STUDY TEXT:

Bristol’s ‘happy city’ initiative aims for new ways to measure livability

How happy are residents of Bristol, England? New research tools aim to find out. (Bristol City Council)

Bristol is the second most populous city in southern England, after London, and a city of contrasts. It is a place that houses some of the poorest areas in England, while at the same time holds one of the highest GDP levels in the country. In an effort to mend this gap, a research center came up with an alternative for policymaking: the Happy City Initiative.

With a booming modern economy focused on creative media, aerospace industries and electronics, Bristol is quickly becoming the ‘cool kid’ on the British block. Having the highest GDP per capita out of all the cities in England makes Bristol score high on livability indexes.

Moving away from the newly renovated, trendy waterfront, however, a different image of the city emerges. As the Guardian noted recently, Bristol houses some of the most deprived neighborhoods in England. Run-down suburbs in the southern part of the city have a child poverty range from 5 to 50 percent and life expectancy variations of almost a decade.

Bristol seems to be the perfect example showing that money, after a certain point, isn’t everything. Using GDP statistics and a policy focus on growth at all costs does not account for all the social challenges faced by the city. The case of Bristol clearly shows that a lot of the current livability rankings are based solely on the economic sector and some of the most “livable” cities still face growing social problems.

This situation is not limited to the UK — similar stories have been registered throughout Europe for nearly a decade now. ‘Beyond GDP is a European initiative launched in 2007 aiming at developing new indicators for a more comprehensive measure of livability and well-being in cities. The focus is on identifying more inclusive indicators regarding the environment and social aspects. These are considered key in registering progress in ways that meet citizens’ concerns together with new political developments.

The Beyond GDP initiative has been widely debated in cities and has led to changes in policymaking and prioritizing at a national level in countries such as Italy, Sweden, Spain and the UK.

WORK ITEM: According to the Bristol text above, on which three sectors is the city's modern economy focused?

SUPPLIED DATA:
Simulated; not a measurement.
{"formula": "TiV2", "space_group": "I4/mmm", "property": "Bader charges", "method": {"name": "r²SCAN, with Bader's analysis of the density", "program": "our DFT code", "known_error": "In our tests on over 100 crystals, our DFT code's and VASP's mean charges of an element differed by 0.01 e in the median, and by about 0.3 e at most, in perchlorates, where our DFT code's match a calculation with all the electrons."}, "notes": ["A Bader charge is not an oxidation state: in a salt it's usually smaller, and in an alloy it also counts how the atoms share the space.", "Our own script averages the atoms' charges, and gives any maximum of the density on a bond between two like atoms of a non-metal or metalloid to those atoms.", "Electrons between the atoms, as in an electride, count as an atom's unless the density has a maximum there.", "The remaining notes are on the crystal's structure and ground state.", "r²SCAN can give a metal moments that are too large, or that the real one lacks, and can choose the wrong order.", "r²SCAN's large moments on V made several metals' volumes over 5% too large in our tests."], "caution": "The crystal's structure or ground state is in some doubt; see the notes after the results.", "structure": {"cell": {"a": 3.118, "c": 9.501}, "sites": [["Ti", "2a", 0, 0, 0], ["V", "4e", 0, 0, 0.3306]], "relaxed_in": "r²SCAN", "starting_structure": "a calculated one from the Alexandria database"}, "values": {"mean_charges_e": {"Ti": 0.76, "V": -0.38}, "mean_basin_volumes_Å3": {"Ti": 12.7, "V": 16.8}}, "ground_state": {"method": "r²SCAN", "program": "our DFT code", "energy_above_hull_meV_per_atom": 0, "magnetic_order": "antiferromagnetic"}, "notes_on_the_results": {"notes": ["The remaining notes are on the crystal's structure and ground state.", "In its magnetic order, a distortion strains the crystal by up to 1.7%, which is averaged out in the structure that is given."]}, "run_times": {"this_property": ["Our DFT code, r²SCAN single point with Bader charges (6 atoms, 972 k-points, spin-polarised): 48 s on 4 vCPUs (AMD EPYC)."]}}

SOLUTION BELOW: Bristol's modern economy is focused on creative media, aerospace industries and electronics.